It seems that that the main rationale behind the lacking punishment of the Italian debt situation was the LTRO and the thought on mind that the free cash free credits will buy enough Italian bonds to safe the country from a spiraling debt crisis. Bridgewater shows us with one chart that this is wrong and the banks have no free money left to buy bonds neither to buy in the primary nor in the secondary Italian bond market.
We bold their "assumption" because as Bridgewater calculates, the 'dry powder' number is far, far less than conventional wisdom had been expecting. In fact, currently for Italy it is at negative €48 billion in residual LTRO capital. If that is right, and we believe so, Italy will have no way to plug its debt funding needs anymore which means that rates will start rising once again and more turmoil is expected. Now the question left is only whether the ECB will initiate a new LTRO operation or not.
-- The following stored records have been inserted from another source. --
Simulation summary

We ran ωB97X-D3(BJ) on gaseous BFBr2⁺ (doublet, cation of: dibromofluoroborane) and found that its Hirshfeld charge on the B atom is 0.32 e, its Hirshfeld charge on the F atom is -0.04 e, its Hirshfeld charge on each Br atom is 0.36 e, its Hirshfeld spin population on the B atom is 0.01, its Hirshfeld spin population on the F atom is 0.00 and its Hirshfeld spin population on each Br atom is 0.49.

When the Si dangling bond with one Ge, one O and one Si neighbour near the interface of HfO2/SiO2 on (001)-oriented Si0.75Ge0.25 strained to Si (0.6 Å into the Si0.75Ge0.25 from interface 1, the upper (001) face of Si0.75Ge0.25 against SiO2, total charge 0, reaction: Si• + H2S → Si-SH + H) is calculated with HISS (remark: one path at one site in one model; the released atom ends up bonded, not free; an end point may not be fully relaxed; more than one step, with one saddle converged; not checked against measurements), the forward barrier is 0.48 eV.

When a single Pt adatom on hydroxylated α-Al2O3(0001), with 15.3 bridging OH per nm² (unreacted adsorbed state) is calculated with HSE06+D3(BJ)//r2SCAN+rVV10 (remark: the same calculation in r2SCAN+rVV10 missed its lab check), the binding energy against the free atom (positive if bound) is 1.79 eV.

When the Va_Al–B_Al pair in wurtzite AlN (P63mc) (charge -2, spin 1/2, about C1 symmetry, nucleus: N with 1 B at 1.59 Å and 2 Al at 1.94 to 1.95 Å, with the most spin) is calculated with r2SCAN on HSE06 geometries (remark: in a test radical the isotropic part was over 25% off the all-electron value), the isotropic ¹⁴N hyperfine coupling a is 54.2 MHz and the axial ¹⁴N hyperfine coupling b (A∥ = a + 2b) is 37.7 MHz.

We ran ωB97M-V/SMD//B3LYP-D4 with 12 explicit outer waters and a learned potential's vibrations on the aqueous conversion of [B(HPO4)(OH)2]⁻ (trigonal planar, singlet, ligand bound by 1 phosphoryl O, protonated at phosphoryl O) to [B(H2PO4)(OH)3]⁻ (tetrahedral, singlet, ligand bound by 1 phosphoryl O, protonated at phosphoryl O ×2) (balanced by liquid water; ligand, in any protonation state: phosphate) (remark: not checked against measurements; unsure by about 10 kJ/mol) and found that its standard Gibbs energy change at 25 °C is 20.0 kJ/mol.

When gaseous NbF3(NHMe) (name: trifluoro(methylamido)niobium) is calculated with ωB97M-V//ωB97X-D3(BJ) (remark: not checked against measurements), the adiabatic ionization energy is 7.18 eV.

We ran r2SCAN+rVV10//rev-vdW-DF2 on the reaction Cu(acac)2* → Cu(CH3C(O)CHC(CH2)O)(acac)* + H* on Al-terminated θ-CuAl2(001) precovered with 1.1 acac per nm² (1.83 nm² cell, acac: acetylacetonate) (remark: the same calculation in rev-vdW-DF2 missed its lab check on clean surfaces' barriers; it may split as it lands) and found that its activation barrier from the adsorbed reactant is 1.04 eV.

We ran LAK on r2SCAN geometries on an In atom (bonded to 6 O; 3.94 Å from the defect) at interstitial H (charge -1; as H on metal; nearest metals Zn at 1.7 Å, In at 1.9 Å, Zn at 2.4 Å, In at 3.1 Å and Ga at 3.5 Å) in non-crystalline InGaZnO4 (remark: such values missed their lab check, which had only other elements; a learned potential made the glass; usually not the lowest form at this charge) and found that its quadrupole coupling C_Q of ¹¹⁵In is -151 MHz.

When HCO on the Sc/Si-terminated ScSi(010) surface (c < a < b setting) is calculated with rev-vdW-DF2 (remark: this method missed its lab check; the program warned about an electronic state), the formation energy (against CH4(g), H2O(g) and H2(g)) is 0.66 eV.

We ran HSE06 hybrid DFT on Cr_Zr in monoclinic ZrO2 (lowest-energy configuration for each charge state) (remark: the supercell may bias an open shell's anisotropy; not checked against measurements) and found that its lowest principal value of the elastic dipole (positive if it expands the crystal) (charge -2, Fermi level at the valence band top) is -2.1 eV, its middle principal value of the elastic dipole (positive if it expands the crystal) (charge -2, Fermi level at the valence band top) is 4.9 eV and its highest principal value of the elastic dipole (positive if it expands the crystal) (charge -2, Fermi level at the valence band top) is 10.1 eV.

When the reaction OH* + AcOH → OAc* + H2O (AcOH = acetic acid) on OH-terminated wz-CoO(0001), 5.7 bridge-bonded OH per nm², a model for cobalt's native oxide (1.40 nm² supercell, gas pressure 10 Pa) is calculated with transition-state theory on optB88-vdW//r2SCAN+rVV10 (remark: r2SCAN+rVV10 missed its lab check on sticking probabilities; an upper limit; no saddle was found; this method nearly closes the oxide's gap; with estimated vibrations), the log10 of the net rate per site in s⁻¹, ignoring competing reactions (150 °C) is 4.5, the log10 of the net rate per site in s⁻¹, ignoring competing reactions (250 °C) is 4.5, the log10 of the net rate per site in s⁻¹, ignoring competing reactions (350 °C) is 4.4 and the log10 of the net rate per site in s⁻¹, ignoring competing reactions (450 °C) is 4.4.

When regular silicon-silicon bond near the interface of SiO2 on Si(001) (0.2 Å into the amorphous SiO2 from interface 2, total charge 0, reaction: Si-Si + HF → Si-F + H-Si) is calculated with r2SCAN meta-GGA (remark: one path at one site in one model; only H's modes are counted; not checked against measurements), the zero-point correction to the forward barrier (with hydrogen) is -0.144 eV, the zero-point correction to the forward barrier (with deuterium) is -0.102 eV, the zero-point correction to the reverse barrier (with hydrogen) is -0.095 eV, the zero-point correction to the reverse barrier (with deuterium) is -0.067 eV, the zero-point correction to the reaction energy (with hydrogen) is -0.049 eV and the zero-point correction to the reaction energy (with deuterium) is -0.035 eV.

formula  space group  functional  weak ferromagnetic magnetization μ_0M [mT]
Hf1 Mn1 O3  R3c  r²SCAN+U  2.8
manganese(II) tellurite  Pnma  r²SCAN+U  10.4
Sr3Ca5Mn8O24  Pmc21  DFT (r2SCAN)  12.9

First-principles data

SrTiO3 perovskite, I4cm structure, constrained to the CaRuO3 lattice in the (001) film plane / r2SCAN+rVV10 (remark: not checked against measurements) / oxygen character of the valence-band-edge states 0.97 / CBM Ti fraction 0.95
rutile-type TiO2 with 2 substitutional Al on the Ti sublattice and 1 vacancy on the O sublattice per 8-formula-unit cell, (101) epilayer commensurately strained on IrO2, most stable atomic arrangement identified, sp. gr. P1 / r2SCAN+rVV10 (remark: not checked against measurements) / oxygen character of the valence-band-edge states 0.98 / CBM Ti fraction 0.89 / CBM O fraction 0.09
rutile TiO2 with 1 Ti replaced by Ga and 1 by Ta in a supercell of 16 formula units, lowest arrangement found, stress-free, space group Fmmm / r2SCAN+rVV10 (remark: not checked against measurements) / oxygen character of the valence-band-edge states 0.98 / CBM Ti fraction 0.95
(100)-oriented TiO2/SnO2 superlattice in the rutile structure, sublayers of 5 and 1 cation planes, respectively, stress-free P2/m structure / r2SCAN+rVV10 (remark: not checked against measurements; the rutile cell can't hold a distortion that may lower it) / oxygen character of the valence-band-edge states 0.98 / CBM Ti fraction 0.92 / CBM O fraction 0.05
(110)-oriented rock-salt MgO/BeO superlattice, P21 phase, 4/2 stacking of cation planes, no applied stress / r2SCAN+rVV10 (remark: not checked against measurements) / oxygen character of the valence-band-edge states 0.97 / CBM O fraction 0.54 / CBM Mg fraction 0.36 / CBM Be fraction 0.10
perovskite SrTiO3:La,Al (6 La_Sr + 6 Al_Ti per 8 f.u.), one quasi-random cell, stress-free, space group Ama2 / r2SCAN+rVV10 (remark: not checked against measurements) / oxygen character of the valence-band-edge states 0.96 / CBM Ti fraction 0.83 / CBM O fraction 0.13
rutile-type TiO2 with 2 substitutional Nd on the Ti sublattice and 1 vacancy on the O sublattice per 16-formula-unit cell, lowest in energy of the arrangements tried, cell shape and volume relaxed, space group P1 / r2SCAN+rVV10 (remark: not checked against measurements; the rutile cell is partly reconstructed; the rutile cell can't hold a distortion that may lower it; 4f levels left out) / oxygen character of the valence-band-edge states 0.98 / CBM Ti fraction 0.94 / CBM O fraction 0.06
rutile TiO2 with 2 P for Ti and 2 N for O in 8 formula units, lowest arrangement found, stress-free, space group C2 / r2SCAN+rVV10 (remark: not checked against measurements; the rutile cell is partly reconstructed) / oxygen character of the valence-band-edge states 0.50 / nitrogen character of the valence-band-edge states 0.39 / titanium character of the valence-band-edge states 0.11 / CBM Ti fraction 0.91 / CBM O fraction 0.07
rock-salt MgO with 4 Ba for Mg in 16 formula units, one quasi-random cell, stress-free, space group P1 / r2SCAN+rVV10 (remark: not checked against measurements; the rock-salt cell is probably only metastable; the rock-salt cell is partly reconstructed) / oxygen character of the valence-band-edge states 0.90 / barium character of the valence-band-edge states 0.08 / CBM O fraction 0.46 / CBM Mg fraction 0.35 / CBM Ba fraction 0.19
perovskite SrTiO3 with 1 La for Sr and 1 Al for Ti in 4 formula units, lowest arrangement found, (001) film clamped to the lattice of LaNiO3, space group P2 / r2SCAN+rVV10 (remark: not checked against measurements; for one orientation of the dopants) / oxygen character of the valence-band-edge states 0.97 / CBM Ti fraction 0.96
Al/Cl co-substituted anatase TiO2 with 2 Al on the Ti sublattice and 2 Cl on the O sublattice per 8 f.u., most stable configuration found, cell and ions fully relaxed, P-1 symmetry / r2SCAN+rVV10 (remark: not checked against measurements) / oxygen character of the valence-band-edge states 0.67 / chlorine character of the valence-band-edge states 0.30 / CBM Ti fraction 0.97
rutile-type TiO2 with 1 substitutional Zn on the Ti sublattice and 1 vacancy on the O sublattice per 12-formula-unit cell, configuration: lowest-energy found, stress: none, space group: Pm / r2SCAN+rVV10 (remark: not checked against measurements) / oxygen character of the valence-band-edge states 0.97 / CBM Ti fraction 0.95 / CBM O fraction 0.05
Zr-doped rutile TiO2 (1 Zr replacing Ti in 8 formula units), film of Cm symmetry, (110) orientation, epitaxially clamped to MoO2 / r2SCAN+rVV10 (remark: not checked against measurements; for one orientation of the dopants) / oxygen character of the valence-band-edge states 0.93 / titanium character of the valence-band-edge states 0.06 / CBM Ti fraction 0.86 / CBM O fraction 0.08 / CBM Zr fraction 0.05
TiO2 in its rutile form, biaxially strained (100) film, ε = 0%, space group P42/mnm / r2SCAN+rVV10 (remark: not checked against measurements) / oxygen character of the valence-band-edge states 0.97 / CBM Ti fraction 0.96
rocksalt MgO with 2 Mg replaced by Be in a supercell of 16 formula units, (111) epilayer at +2% biaxial strain, single SQS cell of P1 symmetry / r2SCAN+rVV10 (remark: not checked against measurements) / oxygen character of the valence-band-edge states 0.97 / CBM O fraction 0.50 / CBM Mg fraction 0.40 / CBM Be fraction 0.09
rutile TiO2 with 1 Ti replaced by Al and 1 interstitial hydrogen in a supercell of 8 formula units, most stable candidate in the search, +2% biaxially strained (001) layer with P1 symmetry / r2SCAN+rVV10 (remark: not checked against measurements) / oxygen character of the valence-band-edge states 0.95 / titanium character of the valence-band-edge states 0.05 / CBM Ti fraction 0.92 / CBM O fraction 0.07
Ca3Ti2O7 (Ruddlesden-Popper), (001) film at +2% biaxial strain, space group Cmc21 / r2SCAN+rVV10 (remark: not checked against measurements) / oxygen character of the valence-band-edge states 0.96 / CBM Ti fraction 0.90 / CBM O fraction 0.07
rutile-type TiO2 with 2 substitutional La on the Ti sublattice and 1 vacancy on the O sublattice per 8-formula-unit cell, most stable candidate in the search, 0% biaxially strained (110) layer with P1 symmetry / r2SCAN+rVV10 (remark: not checked against measurements; the rutile cell is partly reconstructed; for one orientation of the dopants) / oxygen character of the valence-band-edge states 0.96 / CBM Ti fraction 0.89 / CBM O fraction 0.10
Sr3Ti2O7 (Ruddlesden-Popper), (001) film clamped to the lattice of SrVO3, space group Ccce / r2SCAN+rVV10 (remark: not checked against measurements) / oxygen character of the valence-band-edge states 0.98 / CBM Ti fraction 0.94
rutile-type TiO2 with 2 substitutional Sc on the Ti sublattice and 1 vacancy on the O sublattice per 8-formula-unit cell, (101) epilayer commensurately strained on SnO2, most stable atomic arrangement identified, sp. gr. P1 / r2SCAN+rVV10 (remark: not checked against measurements) / oxygen character of the valence-band-edge states 0.98 / CBM Ti fraction 0.89 / CBM O fraction 0.09
anatase TiO2 with 6 Ge for Ti in 8 formula units, one quasi-random cell, stress-free, space group C2/m / r2SCAN+rVV10 (remark: not checked against measurements) / oxygen character of the valence-band-edge states 0.98 / CBM Ti fraction 0.74 / CBM O fraction 0.16 / CBM Ge fraction 0.11
TiO2 in its rutile form, (001) epilayer at 25% of the pseudomorphic strain on WO2, SG I-4 / r2SCAN+rVV10 (remark: not checked against measurements; its symmetry isn't settled) / oxygen character of the valence-band-edge states 0.95 / titanium character of the valence-band-edge states 0.05 / CBM Ti fraction 0.96
perovskite SrTiO3, (001) film clamped to the lattice of SrIrO3, space group Ima2 / r2SCAN+rVV10 (remark: not checked against measurements) / oxygen character of the valence-band-edge states 0.98 / CBM Ti fraction 0.93
anatase-phase TiO2 in which 1 Mg and 2 Ta replace Ti atoms in a cell of 16 formula units, most stable configuration found, cell and ions fully relaxed, P-4m2 symmetry / r2SCAN+rVV10 (remark: not checked against measurements) / oxygen character of the valence-band-edge states 0.96 / CBM Ti fraction 0.97
Zr-alloyed BaTiO3 perovskite with 5 Zr on the Ti sublattice per 8 formula units, one quasi-random cell, stress-free, space group Amm2 / r2SCAN+rVV10 (remark: not checked against measurements; functionals give different space groups) / oxygen character of the valence-band-edge states 0.99 / CBM Ti fraction 0.78 / CBM O fraction 0.10 / CBM Zr fraction 0.10
rutile-phase TiO2 in which, per 16 formula units, Ta occupies 4 of the Ti sites and 1 Ti site is left empty, lowest in energy of the arrangements tried, cell shape and volume relaxed, space group F222 / r2SCAN+rVV10 (remark: not checked against measurements; the rutile cell can't hold a distortion that may lower it) / oxygen character of the valence-band-edge states 0.98 / CBM Ti fraction 0.88 / CBM Ta fraction 0.07 / CBM O fraction 0.06
perovskite SrTiO3 with 1 La for Sr and 1 Li for Sr in 8 formula units, lowest arrangement found, stress-free, space group Amm2 / r2SCAN+rVV10 (remark: not checked against measurements) / oxygen character of the valence-band-edge states 0.98 / CBM Ti fraction 0.94
anatase TiO2 with 2 Al for Ti and 1 Mo for Ti in 8 formula units, lowest arrangement found, stress-free, space group Cm / r2SCAN+rVV10 (remark: not checked against measurements) / oxygen character of the valence-band-edge states 0.96 / CBM Mo fraction 0.47 / CBM Ti fraction 0.39 / CBM O fraction 0.14
perovskite BaTiO3, stress-free, space group R3m / r2SCAN+rVV10 (remark: not checked against measurements) / oxygen character of the valence-band-edge states 0.99 / CBM Ti fraction 0.89 / CBM O fraction 0.09
anatase-type TiO2 containing 1 interstitial H and 1 Ti-site Sc for every 16 formula units, configuration: lowest-energy found, stress: none, space group: Pm / r2SCAN+rVV10 (remark: not checked against measurements) / oxygen character of the valence-band-edge states 0.97 / CBM Ti fraction 0.97
perovskite SrTiO3:In,F (1 In_Ti + 1 F_O per 8 f.u.), lowest in energy of the arrangements tried, cell shape and volume relaxed, space group P1 / r2SCAN+rVV10 (remark: not checked against measurements) / oxygen character of the valence-band-edge states 0.97 / CBM Ti fraction 0.92 / CBM O fraction 0.05
rutile TiO2 with 2 Ti replaced by In and 1 by Mo in a supercell of 8 formula units, most stable configuration found, fully relaxed cell, orthorhombic Imm2 / r2SCAN+rVV10 (remark: not checked against measurements) / oxygen character of the valence-band-edge states 0.98 / CBM Mo fraction 0.42 / CBM Ti fraction 0.40 / CBM O fraction 0.18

It seems quite unlikely to do as now is obvious the previous was failure and was a way to fund deficits through money printing. Also the ECB balance sheet is huge now and the leverage is super-high. We should not forget that the ECB’s Greek bonds values are also under risk which means that very soon not the Italian banks will need emergency cash but the ECB to be recapitalized.
Ray Dalio is an American businessman and founder of Bridgewater Associates. Bridgewater Associates has since attracted many clients including pension funds and is currently (as of January 2012) the largest hedge fund in the world with nearly $120 billion under management.